And afterall, what does an artist do if not carefully manipulating the viewer’s dopamine levels? In the case of photobooks, the artist presumably wants the viewer to keep turning the page, so they need to be exposed to the right amount of gradual excitement. More often than not, O’Connor’s book does just that – I enjoyed the size, slightly smaller than A4, and the play between the little and large images. I found, however, that the photographs that occupied a full spread were not best served by this decision; the binding always interrupts the flatness of the photograph and sometimes the mesmerising gradients are not rendered at their full potential. I was particularly disappointed to see the symmetrical, dark blue layered landscape of forest, sea and sky shown on an entire spread. The brightness of the sun, hidden behind a thick cover of clouds, is reflected in the water in the centre of this atmospheric image, but this is also where the pages are joined together, interrupting the sublime mystery of the photographic illusion. In comparison, Albarrán Cabrera’s Remembering the Future, a book similar in tone, embraces the smaller photograph, to no loss of attention from the viewer. If anything, a humbler size can better concentrate colours, gradients and sharpness. Another aspect that slightly distracts from the photographs is the satin quality of the paper, which although has delivered astonishing colours, is at times too shiny for the darker areas of the images.
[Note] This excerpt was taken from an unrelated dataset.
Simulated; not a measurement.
{"material": "amorphous Ge₃₈La₃₁Nb₃₁ oxide", "family": "optical oxide films and glasses", "design": {"base": "La", "second": "Ge", "second_percent": 38, "third": "Nb", "third_percent": 31, "fourth": null, "fourth_percent": 0}, "nominal_atomic_percent": {"Ge": 12.67, "La": 10.33, "Nb": 10.33, "O": 66.67}, "method": "One cell of this glass, which learned potentials quenched from the melt and DFT then relaxed. One cell's values scatter about the glass's. Springs kept the hot anions from pairing. So fast a quench leaves more disorder than a real glass has, and the composition may really crystallise or unmix. VASP then calculated the cells in r²SCAN+rVV10 at one k-point, without spin. A cell counts as relaxed if no force is over 0.15 eV/Å. A learned potential proposes how the ions follow a strain or a field, and directions in which it slides are pinned. That can leave one cell's modulus a fifth too high. The moduli are Voigt's averages, an upper bound. Neighbours are counted within 1.32 times the cation's usual distance to its three nearest anions, and their means are over the cations. The mean bond length averages each kind of bond's median. The formation energy is from the elements' crystals and molecules, whose runs had their own cutoff and k-meshes, with no correction. The electrons' responses are plain r²SCAN's. The spectrum is of independent electrons on a finer mesh, with the empty bands raised by HSE06's shift. Tauc's line is fitted where α is 30,000 to 200,000 per cm, and no gap is given where it ends well below the cells' lowest transitions. The index is at 633 nm, from ε∞ in a finite field, with that spectrum's dispersion.", "check_against_measurements": {"summary": "Against measurements on dense films and bulk glasses of oxides and oxynitrides, this method's mean error, and its root-mean-square error in a change, were: density 1% low and 5% (45 cases); Young's modulus 18% low and 21% (29 cases); index 1% high and 3% (34 cases); dielectric constant κ 3% low and 37% (76 cases); Tauc gap 13% low and 23% (31 cases, and 1 with no value). Over amorphous materials of all sorts, they were 1% high and 2% for 50 bond lengths, and 1% high and 13% for 53 coordination numbers. No formation energy or thermal conductivity was compared.", "properties": {"density": {"bar": "met", "least_change_taken_as_resolved": "12%"}, "Young's modulus": {"bar": "missed, with an error in a change of 21% (23% among films), against a bar of 11% and 64% for predicting no change", "least_change_taken_as_resolved": "26%"}, "refractive index": {"bar": "missed, with an error in a change of 4.1% among films, against a bar of 3.5% and 19% for predicting no change", "least_change_taken_as_resolved": "7%"}, "dielectric constant κ": {"bar": "missed, with an error in a change of 37% (45% among films), against a bar of 15% and 90% for predicting no change", "least_change_taken_as_resolved": "57%"}, "Tauc gap": {"bar": "missed, with an error in a change of 23%, against a bar of 9% and 39% for predicting no change", "least_change_taken_as_resolved": "26%"}, "mean bond length": {"bar": "missed, with an error in a change of 2.7% among films, against a bar of 2% and 22% for predicting no change", "least_change_taken_as_resolved": "4%"}, "mean coordination number": {"bar": "missed, with an error in a change of 13% (15% among films), against a bar of 10% and 69% for predicting no change", "least_change_taken_as_resolved": "17%"}}}, "known_limit": "In the comparison with measurements, five of nine films with much La or Zr had a calculated κ of 1.6 to 1.8 times the measured one, though two of LaLuO₃ had a third too little. So a rise in κ that comes from adding either may not be real.", "atoms_in_the_cell": {"Ge": 13, "La": 10, "Nb": 10, "O": 66}, "density_g_per_cm3": 4.638, "youngs_modulus_gpa": 53.586, "mean_coordination": 5.394, "mean_bond_length_angstrom": 2.122, "formation_energy_ev_per_atom": -2.693, "static_dielectric_constant": 14.062, "refractive_index": 1.894, "tauc_gap_ev": 4.5, "bulk_modulus_gpa": 49.904, "shear_modulus_gpa": 20.282, "electronic_dielectric_constant": 3.47, "hse06_gap_between_levels_at_gamma_ev": 4.488, "failures": [], "structure_from_the_learned_potential": {"cubic_cell_side_angstrom": 11.596, "positions_angstrom": {"Ge": [[4.32, 4.309, 9.787], [0.185, 9.714, 2.004], [10.379, 4.785, 11.431], [9.686, 1.397, 4.453], [2.299, 8.647, 8.49], [3.24, 3.838, 2.96], [5.856, 10.695, 0.43], [3.698, 2.067, 7.707], [7.928, 9.06, 10.712], [2.177, 7.554, 5.564], [9.721, 3.92, 2.852], [7.311, 8.415, 2.085], [0.525, 0.729, 8.174]], "La": [[9.037, 2.118, 9.144], [7.272, 5.702, 0.139], [11.148, 7.885, 10.917], [1.06, 6.197, 2.847], [0.588, 3.232, 5.772], [6.315, 8.069, 5.692], [4.239, 4.696, 6.163], [1.267, 10.762, 5.02], [5.241, 0.335, 4.529], [1.656, 3.5, 11.459]], "Nb": [[5.506, 7.342, 8.832], [6.586, 3.866, 3.677], [9.412, 9.682, 4.722], [2.292, 1.035, 2.164], [11.473, 0.126, 11.21], [2.958, 11.357, 10.34], [10.473, 6.76, 6.213], [9.701, 10.003, 7.82], [8.489, 4.366, 6.301], [5.737, 2.477, 0.654]], "O": [[8.748, 11.515, 4.487], [8.72, 11.458, 8.029], [5.859, 0.646, 1.214], [0.435, 1.211, 0.953], [6.695, 2.11, 3.757], [9.099, 2.594, 5.632], [2.955, 0.535, 3.876], [11.145, 4.548, 3.563], [5.368, 9.878, 5.104], [2.483, 3.221, 7.151], [1.939, 8.849, 6.764], [0.438, 8.065, 1.562], [7.006, 2.615, 10.989], [10.81, 3.389, 10.534], [6.03, 9.58, 1.761], [9.838, 0.653, 10.67], [1.693, 0.588, 6.913], [1.153, 1.067, 9.849], [10.847, 10.072, 3.435], [4.12, 2.395, 2.336], [1.467, 10.428, 11.035], [5.462, 5.586, 10.154], [7.202, 10.625, 10.906], [11.402, 1.2, 4.716], [8.454, 9.265, 6.329], [8.518, 6.303, 6.139], [4.816, 3.453, 8.336], [8.495, 8.472, 0.722], [4.434, 10.389, 11.103], [8.154, 4.003, 8.012], [10.459, 4.776, 6.484], [10.466, 7.874, 7.619], [3.027, 0.932, 0.426], [2.646, 4.672, 9.839], [6.752, 6.8, 2.092], [6.443, 3.934, 1.654], [1.638, 2.74, 2.449], [6.619, 4.252, 5.599], [2.889, 10.242, 8.812], [5.774, 6.23, 7.426], [6.783, 7.768, 10.398], [2.741, 4.984, 1.726], [4.336, 3.222, 11.231], [6.121, 8.785, 7.952], [9.44, 6.068, 10.71], [11.008, 2.001, 7.814], [0.253, 5.502, 0.469], [9.284, 4.429, 1.212], [2.393, 4.265, 4.465], [1.513, 10.781, 2.364], [10.781, 10.175, 0.608], [8.384, 4.636, 3.765], [11.32, 10.784, 8.651], [0.866, 6.359, 5.817], [3.78, 6.926, 5.676], [10.706, 10.308, 6.112], [1.76, 8.334, 4.077], [7.954, 8.878, 3.639], [3.652, 7.574, 8.826], [1.047, 7.949, 9.39], [4.803, 4.548, 3.757], [9.514, 2.184, 2.87], [10.323, 7.844, 4.703], [3.689, 1.153, 9.201], [9.286, 9.112, 9.65], [4.624, 1.582, 6.339]]}}, "structure_relaxed_by_dft": {"cubic_cell_side_angstrom": 11.563, "positions_angstrom": {"Ge": [[4.278, 4.233, 9.714], [0.187, 9.692, 2.018], [10.334, 4.76, 11.375], [9.689, 1.41, 4.483], [2.289, 8.58, 8.479], [3.256, 3.835, 2.948], [5.82, 10.623, 0.458], [3.461, 1.941, 7.586], [7.899, 9.02, 10.675], [2.18, 7.528, 5.552], [9.708, 3.931, 2.843], [7.311, 8.33, 2.075], [0.563, 0.784, 8.193]], "La": [[8.971, 2.081, 9.098], [7.221, 5.635, 0.095], [11.093, 7.859, 10.896], [1.112, 6.202, 2.821], [0.564, 3.337, 5.742], [6.239, 8.104, 5.7], [4.237, 4.631, 6.166], [1.289, 10.713, 5.006], [5.225, 0.4, 4.474], [1.64, 3.497, 11.432]], "Nb": [[5.49, 7.277, 8.807], [6.593, 3.888, 3.64], [9.383, 9.662, 4.705], [2.277, 1.043, 2.169], [11.438, 0.142, 11.232], [2.948, 11.319, 10.31], [10.443, 6.764, 6.186], [9.706, 9.98, 7.79], [8.44, 4.384, 6.314], [5.704, 2.433, 0.654]], "O": [[8.734, 11.502, 4.496], [8.716, 11.439, 7.984], [5.844, 0.6, 1.263], [0.43, 1.228, 1.018], [6.742, 2.129, 3.713], [9.08, 2.62, 5.65], [2.911, 0.56, 3.903], [11.131, 4.589, 3.546], [5.255, 9.89, 5.066], [2.4, 3.302, 7.133], [1.916, 8.821, 6.754], [0.425, 8.043, 1.562], [6.988, 2.578, 10.962], [10.759, 3.359, 10.48], [5.988, 9.449, 1.737], [9.829, 0.613, 10.581], [1.898, 0.705, 7.039], [1.164, 1.104, 9.875], [10.847, 10.086, 3.457], [4.124, 2.359, 2.347], [1.404, 10.403, 10.97], [5.428, 5.519, 10.087], [7.157, 10.581, 10.876], [11.409, 1.206, 4.779], [8.439, 9.253, 6.324], [8.491, 6.318, 6.117], [4.722, 3.363, 8.272], [8.497, 8.44, 0.714], [4.385, 10.32, 11.109], [8.126, 4.027, 8.037], [10.415, 4.802, 6.484], [10.472, 7.879, 7.594], [3.032, 0.91, 0.441], [2.611, 4.655, 9.816], [6.783, 6.7, 2.096], [6.384, 3.915, 1.629], [1.655, 2.773, 2.437], [6.608, 4.236, 5.581], [2.912, 10.162, 8.808], [5.789, 6.205, 7.375], [6.77, 7.707, 10.374], [2.786, 4.988, 1.698], [4.311, 3.171, 11.185], [6.096, 8.759, 7.972], [9.395, 6.048, 10.656], [10.988, 2.006, 7.775], [0.237, 5.483, 0.466], [9.249, 4.399, 1.198], [2.397, 4.292, 4.446], [1.543, 10.737, 2.36], [10.725, 10.171, 0.648], [8.378, 4.665, 3.756], [11.358, 10.765, 8.542], [0.866, 6.326, 5.777], [3.787, 6.905, 5.652], [10.698, 10.274, 6.074], [1.766, 8.345, 4.073], [7.935, 8.853, 3.627], [3.63, 7.47, 8.731], [1.041, 7.879, 9.387], [4.803, 4.545, 3.749], [9.556, 2.187, 2.89], [10.303, 7.832, 4.663], [3.664, 1.11, 9.151], [9.265, 9.094, 9.612], [4.511, 1.669, 6.225]]}}, "run_times": ["melt and quench on the learned potential PET-MAD-S 1.6 (with VASP's single points, to correct its pressure), 6 runs (96 to 99 atoms): 6,222 to 9,520 s each on 4 vCPUs (AMD EPYC).", "r²SCAN+rVV10 relaxation in VASP, 6 runs (96 to 99 atoms): 1,460 to 3,120 s each on 16 vCPUs (AMD EPYC, Intel Xeon).", "r²SCAN response to a field in VASP, 4 runs (96 to 99 atoms): 3,775 to 6,387 s each on 16 vCPUs (AMD EPYC).", "r²SCAN+rVV10 force constants in VASP, 4 runs (96 to 99 atoms): 1,272 to 2,353 s each on 16 vCPUs (AMD EPYC, Intel Xeon).", "r²SCAN+rVV10 elastic constants in VASP, 6 runs (96 to 99 atoms): 2,250 to 4,615 s each on 16 vCPUs (AMD EPYC, Intel Xeon).", "HSE06 levels in VASP, 4 runs (96 to 99 atoms): 366 to 473 s each on 16 vCPUs (AMD EPYC, Intel Xeon).", "r²SCAN optical spectrum in VASP, 4 runs (96 to 99 atoms): 1,115 to 1,600 s each on 16 vCPUs (AMD EPYC, Intel Xeon).", "r²SCAN response to a field in VASP (again, by damped steps, as the Born charges had missed their sum rule), 2 runs (96 atoms): 2,942 to 8,884 s each on 16 vCPUs (AMD EPYC, Intel Xeon)."]}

O’Connor’s masterful manipulation of light and colour transforms familiar landscapes into vibrant dreamscapes, mirroring the heightened sensory experience of returning home after an extended absence.
Overall, All Stars Stand Close in Summer Air transcends the homecoming narrative, meditating instead on the deeply personal visual process of refining events and feelings into memories. O’Connor’s masterful manipulation of light and colour transforms familiar landscapes into vibrant dreamscapes, mirroring the heightened sensory experience of returning home after an extended absence. Many of the images in the book linger, much like the magical Technicolor land of Oz. I’ve often wondered why Dorothy returns to her sepia home, and I to the grey London. Perhaps true colour is what we see with the mind’s eye.